19 December 2015 / The system we replace this with does not have to be as equally hegemonic but it must at least respect the diversity of our alternatives. (Original version)

The World Trade Organization (WTO) is on its twentieth year of existence as it holds its tenth ministerial conference in the Kenyan capital of Nairobi. It has shaped the international trade and investment regime and, correspondingly, the global economy and the conditions of billions of people since being established in 1995.

Unprecedented multilateral agreements were reached in the WTO. These benefited mainly the advanced industrial economies and their largest corporations at the expense of poor and vulnerable peoples around the world.

The outcome of neoliberal 'free market' policies is well-established: profits and riches for a few along with underdevelopment for the majority of the people. The search for alternatives to the WTO is more urgent than ever twenty years after its establishment. The global economy has entered into a protracted depression and its worst crisis in a century. Meanwhile the majority of the world's people still suffer poverty, hunger, unemployment and ecological catastrophe.

The outcome of the tenth ministerial is a foregone conclusion: continued liberalization and a world economy even more organized according to the interests of capital rather than the welfare of the people. There is no chance for the WTO to change direction and become an instrument for the improvement of people's lives and national economies.

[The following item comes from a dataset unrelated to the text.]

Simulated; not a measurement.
{"formula": "MgS2O7", "space_group": "P-1", "property": "lattice thermal conductivity", "of": {"temperature_K": 300}, "method": {"name": "the phonons' Boltzmann equation with three-phonon, four-phonon and isotope scattering, and wave-like tunnelling between branches, on forces from r²SCAN", "program": "The DFT code, phono3py 4.13 and FourPhonon 1.3, with our own scripts for the force constants", "known_error": "In our test of r²SCAN near 300 K on 44 crystals that are bonded in three dimensions, it lay typically 13% above single crystals' measured values and 50% above polycrystals', and one in ten was off by a factor of 2."}, "notes": ["The crystal is taken as perfectly ordered, and any mixing of its elements on one kind of site, as in a solid solution, would usually lower the conductivity, and greatly if their masses differ widely.", "The conductivity is a mean over directions, for the perfect lattice as it is at 0 K, whether or not that survives to this temperature.", "The force constants were fitted to the forces in 142 randomly displaced supercells, with Born charges found by perturbation theory with r²SCAN.", "The strongest bonds set the cubic forces' share, which says little of a loosely held atom.", "The carriers' medians are weighted by the heat that each mode carries, and that of the free path needn't be the product of the other two. These medians follow whichever modes still carry the heat, so more scattering can raise them.", "Branches are counted from the lowest at each wavevector.", "The phonons' mesh has 315 wavevectors, and a listed mode's share of the heat is that of all its equivalent wavevectors together. The modes nearest Γ also stand for the longer waves that the mesh misses, so their shares, and those of the lowest frequencies, depend on the mesh. The four-phonon rates are sampled at random, so the lifetime and share of a mode that is scattered mostly that way can be far off.", "Tunnelling between branches is in the conductivity, and is left out of the shares of the heat and of the medians.", "The grains' walls are taken to scatter every phonon. The values by axis within one grain have the bulk crystal's tunnelling.", "An element's sites are numbered in the order in which the structure lists them.", "Wavevectors q are in the reciprocal axes of the conventional cell.", "The remaining notes are on the crystal's structure and ground state.", "The gap in r²SCAN is typically 20 to 30% too narrow, by our tests."], "caution": "Some of these results are doubtful; see the notes after them.", "structure": {"cell": {"a": 4.912, "b": 6.978, "c": 8.241, "alpha": 92.39, "beta": 94.72, "gamma": 105.92}, "sites": [["Mg", "1a", 0, 0, 0], ["Mg", "1h", 0.5, 0.5, 0.5], ["S", "2i", 0.0032, 0.6427, 0.2661], ["S", "2i", 0.3689, 0.7506, 0.811], ["O", "2i", 0.0885, 0.8072, 0.1643], ["O", "2i", 0.1597, 0.3208, 0.6034], ["O", "2i", 0.159, 0.8596, 0.8199], ["O", "2i", 0.2175, 0.5245, 0.8624], ["O", "2i", 0.2308, 0.5571, 0.3155], ["O", "2i", 0.3969, 0.1894, 0.0633], ["O", "2i", 0.4464, 0.7294, 0.6469]], "relaxed_in": "r²SCAN", "starting_structure": "a calculated one from the Materials Project"}, "values": {"conductivity_W_per_m_K": 1.7, "conductivity_by_axis_W_per_m_K": {"a": 2.1, "b": 1.7, "c": 1.5}, "principal_conductivities_W_per_m_K": [1.3, 1.5, 2.3], "isotopically_pure_conductivity_W_per_m_K": 1.7, "conductivity_in_100_nm_grains_W_per_m_K": 1.5, "conductivity_by_axis_within_one_100_nm_grain_W_per_m_K": {"a": 1.8, "b": 1.5, "c": 1.3}, "frequency_below_which_heat_is_carried_in_100_nm_grains_cm-1": {"50%": 72, "90%": 287}, "percent_of_heat_by_the_lowest_three_branches_in_100_nm_grains": 53, "lattice_thermal_diffusivity_mm2_per_s": 0.88, "isochoric_heat_capacity_MJ_per_m3_K": 1.92, "heat_carriers": {"median_free_path_nm": 6.8, "median_speed_km_per_s": 2.8, "median_lifetime_ps": 3.0, "percent_of_heat_capacity_that_carries_half_the_heat": 1.2}, "frequency_below_which_heat_is_carried_cm-1": {"50%": 61, "90%": 268}, "percent_of_heat_by_frequency_cm-1": {"0 to 50": 39, "50 to 100": 28, "100 to 150": 14, "150 to 200": 5, "200 to 250": 3, "250 to 300": 3, "300 to 350": 2, "350 to 400": 2, "over 400": 4}, "percent_of_heat_by_branch": {"1": 21, "2": 24, "3": 15, "4": 5, "5": 4, "6": 3, "7 to 60": 29}, "modes_that_carry_the_most_heat": [{"branch": 3, "at": "q = (0, 1/7, 0)", "equivalent_wavevectors": 2, "frequency_cm-1": 37, "speed_km_per_s": 5.1, "lifetime_ps": 14, "percent_of_heat": 4.2}, {"branch": 2, "at": "q = (1/9, 0, 0)", "equivalent_wavevectors": 2, "frequency_cm-1": 26, "speed_km_per_s": 3.6, "lifetime_ps": 17, "percent_of_heat": 2.8}, {"branch": 3, "at": "q = (0, 0, 1/5)", "equivalent_wavevectors": 2, "frequency_cm-1": 40, "speed_km_per_s": 4.2, "lifetime_ps": 8.1, "percent_of_heat": 2.1}, {"branch": 3, "at": "q = (1/9, 0, 0)", "equivalent_wavevectors": 2, "frequency_cm-1": 45, "speed_km_per_s": 5.6, "lifetime_ps": 4.8, "percent_of_heat": 2.0}, {"branch": 1, "at": "q = (1/9, 0, 0)", "equivalent_wavevectors": 2, "frequency_cm-1": 20, "speed_km_per_s": 3.1, "lifetime_ps": 16, "percent_of_heat": 1.9}, {"branch": 2, "at": "q = (−1/9, 1/7, 1/5)", "equivalent_wavevectors": 2, "frequency_cm-1": 36, "speed_km_per_s": 3.2, "lifetime_ps": 15, "percent_of_heat": 1.8}, {"branch": 2, "at": "q = (0, 0, 1/5)", "equivalent_wavevectors": 2, "frequency_cm-1": 35, "speed_km_per_s": 4.0, "lifetime_ps": 7.5, "percent_of_heat": 1.8}, {"branch": 2, "at": "q = (1/9, −1/7, 0)", "equivalent_wavevectors": 2, "frequency_cm-1": 35, "speed_km_per_s": 3.8, "lifetime_ps": 8.8, "percent_of_heat": 1.6}], "heat_capacity_weighted_anharmonic_linewidth_percent_of_frequency": 3.8, "that_linewidth_without_four_phonon_scattering_percent": 1.7, "cubic_forces_at_classical_thermal_displacements_percent_of_harmonic": 12, "four_phonon_percent_of_heat_carrying_phonons_scattering": 38, "tunnelling_percent_of_conductivity": 20}, "ground_state": {"method": "r²SCAN", "program": "dft", "energy_above_hull_meV_per_atom": 0, "magnetic_order": "none"}, "notes_on_the_results": {"notes": ["The direction of the lowest principal value lies 41° from c.", "The conductivity would be 92% higher without four-phonon scattering, and 1% lower in the relaxation-time approximation. The rise without four-phonon scattering is more than those collisions' share suggests, partly since it rests on modes with little other scattering, which are sampled coarsely.", "Our own correction for the longest sound waves, which phono3py's mesh samples poorly, gives 11% of the conductivity.", "Tunnelling isn't calculated again for the mean values without four-phonon scattering, with one isotope of each element and in grains, but is held at 0.34 W/(m K).", "By the fitted force constants, the lowest optical mode at Γ is 61 cm⁻¹, with 77% of its kinetic energy on O (29% on O2 and 24% on O5) and 23% on S (13% on S1 and 11% on S2); and the lowest mode of the waves that double the cell, at q = (0, 1/2, 1/2), is 40 cm⁻¹, with 58% of its kinetic energy on O (13% on O7 and 11% on O5), 24% on S (14% on S2) and 18% on Mg (11% on Mg2).", "The widths and the four-phonon share may be too high, and the conductivity too low, since the crystal has stiff bonds, with phonons up to 1379 cm⁻¹, and where such bonds swing, as in a molecular ion, this method can overstate four-phonon scattering.", "A separate calculation of its harmonic spectrum, by frozen waves, found no imaginary mode at its own wavevectors."]}, "run_times": {"this_property": ["Drawing of randomly displaced supercells: 3 s on 4 vCPUs (Intel Xeon).", "r²SCAN single point, 130 runs: from 6 s (60 atoms, 6 k-points) to 24 s (100 atoms, 4 k-points) on 16 vCPUs, summing to 26 min.", "r²SCAN single point, 16 runs (60 atoms, 4 k-points): 14 to 19 s each on 4 vCPUs (AMD EPYC), summing to 4.4 min.", "r²SCAN DFPT permittivity and Born charges with their ground state (20 atoms, 40 k-points, further k-points of its own for the field's response): 28 s on 16 vCPUs (Intel Xeon).", "phono3py and FourPhonon, phonon Boltzmann transport with three-phonon scattering and randomly sampled four-phonon processes, after a fit of force constants to given forces (20 atoms, 315 three-phonon q-points): 16 min on 16 vCPUs (Intel Xeon).", "Together these used 12 vCPU-hours."]}}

The WTO and its agreements have gone very far in defining how economies relate with each other, what becomes of countries' natural resources and production, and how their peoples fare. These changes have been for the worse. If not the WTO, what then?


The 1955 Bandung conference

The Asian-African Conference was held on April 18-24, 1955 in Bandung, Indonesia and is recalled as the Bandung Conference. The 29 countries present essentially represented some 1.5 billion people or the majority of the world's population at the time.

The conference's aims were clearly stated in its final communiqué: “The Asian-African Conference considered problems of common interest and concern to countries of Asia and Africa and discussed ways and means by which their people could achieve fuller economic, cultural and political co-operation." The Bandung conference famously declared the South’s agenda to reform the international system to one not defined by power, oppression and exploitation, starting with the decolonization of the Third World.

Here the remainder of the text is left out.